The present state of affairs in the Tripartite Claims Commission, however, is now sufficiently advanced to permit a calculation of the sums which in due course of procedure will be charged against the Austrian Federal Government and to make a new and precise offer for their payment.

I am in a position to submit on behalf of my Government the following proposal. The Austrian Federal Government is ready to place at the disposal of the Government of the United States the money held in Trust by the Alien Property Custodian for the Austrian Government including the Imperial Royal Tobacco Monopoly also known under the name of K. K. Österreichische Tabak Regie, and to supplement it by a cash deposit up to a total of two and a quarter million dollars. This sum, although it will prove to more than fully cover the awards ultimately to be rendered by the Tripartite Claims Commission and charged against my Government, is offered in this extent with a purpose of allowing an ample margin and removing all conceivable causes which may obstruct a speedy return of seized Austrian property.

The Austrian Federal Government asks the Government of the United States to recommend to Congress in course of its next session an Act of legislation which would authorize the Alien Property Custodian to release Austrian property as soon as it has been ascertained in a statement made by competent authorities (Treasury of the United States in agreement with Hon. Edwin Parker, Commissioner, Tripartite Claims Commission) that a sufficient cash amount has been [Page 303] deposited by the Federal Government of Austria to take care of all her obligations arising from awards rendered and to be rendered by said Commission.
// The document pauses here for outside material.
First-principles data

At the optPBE-vdW level, Au2ZnIn3 [Pn-3m] (on the lattice of Au2Al3Zn) (remark: doubtful) shows a density of states within about 0.4 eV of the Fermi level of 0.320 states/eV per atom. At the r2SCAN+D3(BJ) level, nitrogen (N) [P21] (external pressure of 4 GPa) shows a change in volume of -26.86 %. At the TPSS level, NbVN2 [Pmm2] (+0.5% uniaxial strain along [010]) shows a density of states within about 0.2 eV of the Fermi level of 0.125 states/eV per atom. At the PBEsol level, Ba2ZnO3 [P-3m1] shows a formation energy of -2.02 eV per atom. At the PBEsol level, InCo7 [Fm-3m] shows a lowest optical phonon at the zone centre (negative if imaginary) of 54.23 cm⁻¹. At the PBEsol level, CrAg2Se2F [Pmmn] (FM) shows a density of states within about 0.4 eV of the Fermi level of 0.144 states/eV per atom, a spin polarisation near the Fermi level of 83.86 % and a largest spin moment on one atom of 2.773 μB. According to PBEsol, Zn3Be2S3Te2 [R3m] ([0001]–[1-100] shear strain: +5.4%) has a hole mass (harmonic mean over directions) of 0.311 m_e, an energy relative to the unstrained cell of 5.104 meV/atom and a shear stress of 1.480 GPa. According to mBEEF, Pt3Rh3IrFe2 [Cm] (remark: not the ground state) has a net magnetic moment of 0.88 μB per atom. According to r2SCAN, ZrCuP2 [P4/nmm] (external pressure of 1.5 GPa) has a volume of 14.9 Å³ per atom. According to r2SCAN, Cu2Rh6Ca3Ba [R3m] has a density of states within about 0.4 eV of the Fermi level of 0.879 states/eV per atom. At the EAM (force field) level, Ta2MoCo6Al3 [P4/mmm] (remark: doubtful: it relaxed to a cell whose proportions differ from the given one's by over 8%) shows a shear modulus (Hill average) of 44.47 GPa, a Young's modulus (Hill average) of 119.9 GPa, an elastic constant C11 of 214.0 GPa, an elastic constant C12 of 58.91 GPa, an elastic constant C13 of 120.4 GPa and an elastic constant C33 of 154.2 GPa. According to PBEsol, BiMgRbCl6 [P312] (external pressure of 1.5 GPa) has an onset of strong absorption (10 per μm) of 4.083 eV, a reflectance at 589 nm of 11.71 %, a refractive index at 589 nm of 2.041, an extinction coefficient at 589 nm of 0.000, a refractive index at 193 nm of 1.241 and an extinction coefficient at 193 nm of 0.647. According to HSE06, α-boron [R-3m] ((11-20) in-plane biaxial strain of +2.4%, no out-of-plane cell relaxation) has a calculated band gap of 1.99 eV. Measurements on unstrained B (β-B, R-3m) find a band gap of 1.5 eV. At the mBJ level, yttrium orthovanadate (YVO4) [I41/amd] shows a hole mass (harmonic mean over directions) of 4.913 m_e. According to r2SCAN, Tl4SnSe8 [R3m] (-2.25% uniaxial strain along [0001]) has a lattice constant a of 8.213 Å, a lattice constant c of 19.45 Å, a density of 6.876 g/cm³, a mean distance to the nearest neighbour of 2.703 Å, a shortest distance from Se to its first shell of neighbours of 2.649 Å and a longest distance from Se to its first shell of neighbours of 2.930 Å. At the r2SCAN level, CuCoLu2O6 [R-3] (remark: doubtful) shows a mean electron effective mass of 7.60 electron masses. At the PBEsol level, Zn2Sc2SiGe [P-6m2] shows a density of 5.411 g/cm³, a mean distance to the nearest neighbour of 2.565 Å, a lattice constant a of 4.154 Å, a lattice constant c of 6.599 Å and a mean distance from the Sc site to its 12 nearest neighbours of 2.911 Å. According to AM05, copper germanide (Cu3Ge) [P63/mmc] (remark: doubtful: it includes the strain energy of another functional's geometry) has a formation energy of -0.05 eV per atom. According to PBEsol, HfCa2O4 [I4/mmm] (external pressure of 15 GPa) has a bulk modulus of 199 GPa. At the r2SCAN level, AsVO4 [I41/a] shows a hole mass (harmonic mean over directions) of 0.828 m_e and a median energy of the optical transitions of 4.361 eV. According to BEEF-vdW, In4BaGeSi2 [P4/mmm] (in the BaMg4GeSi2 lattice) has a density of states within about 0.2 eV of the Fermi level of 0.486 states/eV per atom. According to PET-OMAD-S (machine-learned potential), HgCdSSe [Ima2] (+2% (001) biaxial strain) has a volume of 26.9 Å³ per atom. According to PET-OMat-S (machine-learned potential), Re3Co [P63/mmc] has a volume of 13.8 Å³ per atom. According to r2SCAN, Co10WNb [P312] (external pressure of 4.5 GPa) has a change in volume of -1.917 %.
DFT results

SnGe₂N₄ (P2₁/m, monoclinic) was studied in MACE-MPA-0+D3(BJ) (machine-learned potential), where its atomic volume equals 13.8 A^3/atom. The (010) surface of CoFe (Cmmm) (12.0 Å film) was studied in PBEsol, where its magnetization M equals 2.20 μ_B/atom. Within LDA, a neutral platinum vacancy (V_Pt) in RuPt intermetallic (P6̄m2, hexagonal) (36-atom cell, Pt-rich) (remark: doubtful: it includes the strain energy of another functional's geometry) is found to have a defect formation energy of 2.01 eV. Within MACE-MPA-0 (machine-learned potential), the vanadium tungsten silicide VW₂Si₆ (C2/m, monoclinic) is found to have an atomic volume of 13.3 A^3/atom. A two-dimensional (2D) nanosheet of MgSiTe₃ (R3m, rhombohedral) (3 layers) was studied in rVV10, where its D(E) averaged from about 0.2 eV below to about 0.2 eV above EF equals 0.483 states/eV per atom. The (110) surface of calcium chloride CaCl₂ (Fm3̄m, cubic) (9.4 Å film) was studied in PBE, where its IP equals 6.42 eV. The (0001) surface of Te-I (9.9 Å film) was studied in PBEsol+D3, where its E_vac − EF equals 4.55 eV. Experimentally, Te (P3121) has a work function of 4.95 eV. Within PET-OMat-S (machine-learned potential), the (110) surface of B2 CuY (14.5 Å film) is found to have a surface energy of 0.89 J/m². the tungsten molybdenum oxide WMoO₆ (P4mm, tetragonal) was studied in PBEsol, where its lattice constant a equals 5.304 Å and its cell length c equals 3.963 Å. Within PBE, a gallium substitutional on cadmium (Ga_Cd) in cadmium zinc oxide CdZn₂O₃ (P3m1, trigonal) (1 in 4) is found to have a lattice constant a of 3.356 Å, a cell length c of 8.266 Å, an average bond length at the dopant site (4 nearest neighbors) of 1.897 Å and a volumetric strain based on volume per atom of -2.190 %. Al2SeS (R3m) was studied in PBE+D3(BJ), where its lattice constant a equals 3.636 Å, its cell length c equals 23.99 Å, its crystallographic density Dx equals 2.993 g/cm3, its average nearest-neighbor distance equals 2.382 Å and its avg. interlayer spacing equals 7.995 Å. Within MACE-MPA-0 (machine-learned potential), the (112̄0) surface of titanium tungsten nitride TiWN₂ (P6̄m2, hexagonal) (7.1 Å film) is found to have a surface energy of 2.08 J/m². An indium substitutional on tin (In_Sn) in tin sulfide SnS₂ (I4₁/amd, tetragonal) (1 in 8) was studied in PBE, where its substitution energy E_sub equals 0.76 eV. A neutral Ti-on-Hf antisite in HfTiS4 (Pc) (24-atom cell, from the pure elements) was studied in PBE, where its defect formation energy equals 1.01 eV. K2BiSbO6 (R3) was studied in PBEsol+D3, where its aggregate shear-wave velocity VS equals 2.324 km/s and its ΘD (elastic) equals 304.4 K. Within PBEsol, the (11-20) surface of H2Cd2O2BrCl (P3m1) (9.2 Å film) is found to have an EA of 4.21 eV. Within PBE+D3(BJ), SnGeS₂Se₂ (Pm, monoclinic) is found to have a Hill shear modulus of 22.02 GPa, an isotropic Young's modulus in the Voigt–Reuss–Hill (VRH) scheme of 55.25 GPa and a Voigt-Reuss-Hill Poisson ratio ν_VRH of 0.255. Within r2SCAN, the magnesium zinc cadmium oxide Mg₂Zn₃CdO₆ (Cm, monoclinic) is found to have a crystallographic density Dx of 4.997 g/cm3, an average nearest-neighbor distance of 1.982 Å, a lattice constant a of 12.07 Å, a b lattice parameter of 3.301 Å, a cell length c of 7.794 Å and a cell angle beta (conventional cell) of 104.1 °. The (001) surface of fcc Co (12.1 Å film) was studied in rev-vdW-DF2, where its magnetization M equals 1.64 μ_B/atom. Within PBEsol, a neutral copper vacancy (V_Cu) in CuZrSiAs (P4/nmm, tetragonal) (32-atom cell, from the pure elements) is found to have a defect formation energy of 0.13 eV. the strontium calcium tin oxide SrCaSn₂O₆ (I4̄2m, tetragonal) was studied in PBE, where its frequency of the highest optical mode at Γ in the computed cell equals 714.7 cm⁻¹. The (010) surface of NaSc2AgO4 (C2/m) (4.8 Å film) was studied in LDA, where its EA equals 2.67 eV. Within PBE, the (10-10) surface of WCu5 (P6322) (7.8 Å film) is found to have an E_vac − EF of 4.18 eV. Within PBEsol, the (100) surface of ThCr2Si2-type Pd₂BaAs₂ (I4/mmm, tetragonal) (6.7 Å film) is found to have an average nearest-neighbor distance of 2.642 Å, an extent of the slab's atomic coordinates along the surface normal of 4.606 Å and a smallest interatomic separation of 2.446 Å.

The decision, when the moment for making such a declaration has come, will be left entirely to the discretion of the said competent authorities. The Federal Government of Austria believes, however, that in the near future the work of the Tripartite Claims Commission will be far enough advanced to allow, even before a complete adjustment of all claims, a statement as afore indicated.

This would be the case f. i. if the Commissioner and the American Agent in course of the proceedings of the Tripartite Claims Commission should come to the conclusion that the total of the awards already rendered as well as the claims still under consideration will at their highest possible extent and value not exceed the 2¼ million cash deposit.

I have the honor to pray Your Excellency to kindly support my Governments request and offer. I may add that the prerequisite prescribed by Congress for the return of property, i. e. the making of “other suitable provisions” for the satisfaction of American claims, seems more than fully complied with in the offer of a cash security and payment made by my Government. While in view of American traditions and the policy followed by Your Government the seized private property could hardly be regarded a true collateral, (American opinion being loath to satisfy claims against a Government with property seized from private citizens) the cash deposit of my Government is lacking this deficiency in its character as a security or collateral, offering no moral or judicial objections against its application towards the settlement of just American claims against the Austrian Government.

Accept [etc.]

Edgar Prochnik
  1. Approved Mar. 4, 1923; 42 Stat. 1511.
  2. See the Austrian Minister’s letter to the Under Secretary of the Treasury, Nov. 10, 1926, Foreign Relations, 1926, vol. i, p. 138. A modification of the plan proposed in that letter was submitted by the Austrian Legation in January 1927 (not printed). The Secretary of the Treasury in a letter to the Secretary of State, Feb. 5, 1927 (not printed), stated that in view of lack of information and the impossibility of obtaining action in the current session of Congress it would be best to defer action until the next session of Congress (file No, 763.72113 Au 7/13).